Three-dimensional hierarchical Co3O4 nano/micro-architecture: synthesis and ethanol sensing properties

Abstract

Recently, spinel cobalt oxide (Co₃O₄) nanostructure has received great interest because of its enhanced gas sensing properties and it offers many opportunities in the sensing field. In the research reported in this paper, spinel Co₃O₄ compounds with various morphologies were prepared by a simple solvothermal process and then applied for gas detection. The structure, morphology and surface characteristics of the as-obtained products were characterized using X-ray diffraction, X-ray photoelectron spectroscopy, scanning electron microscopy, transmission electron microscope, Brunauer–Emmett–Teller and inductively coupled plasma mass spectrometry analysis. These analyses revealed that the morphologies of the Co₃O₄ nanostructures could be accurately controlled by employing different solvents.
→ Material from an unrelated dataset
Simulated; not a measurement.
{"formula": "ScO2", "space_group": "C2/m", "property": "point defect", "of": {"defect": "C on O's site", "site": ["O", "4i", 0.4012, 0, 0.5452]}, "method": {"name": "DD-RSH-CAM supercell at one k-point, with the atoms held where r²SCAN left them after a search in PBEsol, and corrected for its size", "program": "VASP 6.6.1, with our DFT code for the band gap and the permittivities, and pydefect 0.10.1 for the correction", "known_error": "Four deep acceptors' levels were 0.4 to 1.2 eV deeper than measured."}, "notes": ["Only the nearest neighbours are listed, so longer bonds may be left out.", "In our tests on nine oxides of Zn, Cd or main-group metals, DD-RSH-CAM's gap was always wider than the measured one, by 0.7 eV on average. So this gap may be too wide, and levels may lie nearer one edge or both than is given.", "The remaining notes are on the crystal's structure and ground state.", "The gap in r²SCAN is typically 20 to 30% too narrow, by our tests."], "caution": "Some of these results are doubtful; see the notes after them.", "structure": {"cell": {"a": 6.569, "b": 3.368, "c": 5.746, "beta": 95.8}, "sites": [["Sc", "4i", 0.1784, 0, 0.2254], ["O", "4i", 0.1426, 0, 0.8536], ["O", "4i", 0.4012, 0, 0.5452]], "relaxed_in": "r²SCAN", "starting_structure": "a calculated one from the Open Quantum Materials Database"}, "values": {"host_band_gap_eV": 6.71, "stable_charges": null, "transition_levels": [{"charges": "+2/+1", "above_valence_band_eV": 1.51, "below_conduction_band_eV": 5.2}, {"charges": "+1/-1", "above_valence_band_eV": null, "below_conduction_band_eV": null}, {"charges": "-1/-2", "above_valence_band_eV": null, "below_conduction_band_eV": null}]}, "ground_state": {"method": "r²SCAN", "program": "our DFT code", "energy_above_hull_meV_per_atom": 77, "magnetic_order": "none"}, "notes_on_the_results": {"notes": ["Charges from +2 to −2 were calculated, in a supercell of 96 atoms whose images lie 10.7 Å apart. There, at one mean-value k-point, away from Γ, VASP relaxed 19 defect structures with PBEsol, and then, with r²SCAN, the best at each charge that the defect held. A relaxation stops, often at its first step in the second functional, once it is predicted to gain under 4 meV more in the first or 8 meV in the second, and that gain is counted. One that runs out of steps may have up to 50 meV left. The size correction (after Kumagai and Oba) uses a static permittivity of 12.0 to 13.6 by axis. Of two sites it is on the one that is lowest at a charge of −2, by 1.05 eV in PBEsol. Its other charges were started only there, and on another site its levels may differ.", "VASP then ran DD-RSH-CAM on five of the defect's structures and on the perfect cell, with the atoms held. Those are the states that were stable in r²SCAN or might become so, and the hybrid hasn't tested any other charge. The valence-band top is the perfect cell's highest level, moved by r²SCAN's step from its k-point to the true top, and the gap of 6.7 eV is DD-RSH-CAM's by our DFT code. DD-RSH-CAM's share of exact exchange falls from 100% at short range to 22% at long range, which is the inverse of the crystal's electronic permittivity, and is half way between at 0.3 Å.", "The study in r²SCAN has these doubts. At a charge of −1, but for the move of the conduction-band bottom to HSE06's, electrons are bound hardly more deeply than in the perfect crystal, if at all, and may lie on the host. So that charge isn't counted. The closed shell at a charge of 0 came out unstable beside a stable open one, from whose structure it wasn't started. So a lower form or spin of it may have been missed, and its energy and levels aren't settled. Whether a charge more negative than 0 is stable isn't known, since that turns on an energy that this method can't give. The hybrid ran only on its structures, so a level beside a charge of 0 and −1 isn't settled here either.", "As the Fermi level rises through the gap, the defect's charge seems to go from +2 to +1, then −1, then −2. (+2/+1) lies 1.51 eV above the valence-band top and 5.20 eV below the conduction-band bottom. (+1/−1) isn't settled, and came out 4.80 eV above the valence-band top and 1.91 eV below the conduction-band bottom. It takes more than one electron at once (negative U), and there the charge 0 lies 0.32 eV higher. (−1/−2) isn't settled, and came out 5.19 eV above the valence-band top and 1.52 eV below the conduction-band bottom.", "Counting from the valence-band top, the study from r²SCAN's energies, in HSE06's gap of 5.3 eV, has (+2/+1) at 0.96 eV; (+1/−1) at 3.63 eV; (−1/−2) at 3.99 eV. That puts (+2/+1) 4.36 eV, (+1/−1) 1.68 eV and (−1/−2) 1.33 eV below HSE06's conduction-band bottom. Not all of that study's levels are settled.", "At a charge of −2, it has 2 O at 1.38 to 1.49 Å, where O had 1 O at 1.45 Å (of which 1 O is now 2.68 Å away), and lies 1.2 Å off the site, and one O atom has moved 1.1 Å towards the defect's site. At a charge of −1, with one unpaired electron and 63% of the atoms' spin on one C and one Sc, it has 2 O at 1.34 to 1.38 Å, where O had 1 O at 1.45 Å (of which 1 O is now 2.79 Å away), and lies 1.4 Å off the site, and one O atom has moved 1.2 Å towards the defect's site. At a charge of +1, with one unpaired electron and 75% of the atoms' spin on one O, it has 3 O at 1.26 to 1.31 Å, where O had 1 O at 1.45 Å (of which 1 O is now 2.89 Å away), and lies 1.5 Å off the site, and 2 O atoms have moved 0.8 to 1.0 Å towards the defect's site. At a charge of +2, it has 2 O at 1.27 to 1.34 Å, where O had 1 O at 1.45 Å, and lies 0.8 Å off the site, and one O atom has moved 0.7 Å towards the defect's site.", "At a charge of 0, DD-RSH-CAM leaves a force of 1.4 eV/Å, net of any in the perfect cell, on an atom of a localised state that misses being stable by 0.32 eV, so that state might gain up to some tenths of an eV by relaxing."]}, "run_times": {"this_property": ["Our DFT code, r²SCAN DFPT permittivity and Born charges with their ground state (6 atoms, 160 k-points, further k-points of its own for the field's response): 22 s on 4 vCPUs (AMD EPYC 7R43).", "Our DFT code, RPA@r²SCAN dielectric matrix at one q-point with its ground state (6 atoms, 9 k-points, 568 empty bands, 150 eV screening cutoff): 6 s on 4 vCPUs (AMD EPYC).", "Our DFT code, DD-RSH-CAM single point (6 atoms, 100 k-points): 10 s on 16 vCPUs (AMD EPYC).", "Our DFT code, DD-RSH-CAM's screened stand-in single point with band energies (6 atoms, 100 k-points, bands at 8 k-points): 42 s on 16 vCPUs (AMD EPYC).", "Our DFT code, r²SCAN single point (6 atoms, 160 k-points): 4 s on 4 vCPUs (Intel Xeon 6975P-C).", "Our DFT code, HSE06 single point with band energies (6 atoms, 100 k-points, bands at 8 k-points): 19 s on 16 vCPUs (AMD EPYC).", "Our DFT code, r²SCAN single point with band energies (6 atoms, 300 k-points, bands at 4 k-points): 3 s on 4 vCPUs (AMD EPYC 9R45).", "Our DFT code, r²SCAN DFPT Γ-point phonons, permittivity and Born charges with their ground state (6 atoms, 160 k-points, further k-points of its own for the field's response): 13 s on 4 vCPUs (Intel Xeon 6975P-C).", "pydefect, finite-size charge corrections, 22 runs: 2 to 3 s each on 4 vCPUs (AMD EPYC), summing to 51 s.", "Its runs, timed or not, include those on the perfect crystal, and the semilocal search for the defect's structures."]}}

To highlight their potential application, gas sensors based on the as-synthesized products were fabricated to test their sensing performances. The test data indicated that the needle-shaped Co₃O₄ compounds had a superb kinetic response and excellent selectivity towards some pollutant volatile organic compounds at an operating temperature of 170 °C, especially ethanol. As such, these hierarchical Co₃O₄ needle-shaped microspheres are a promising candidate for a high-performance gas sensing material.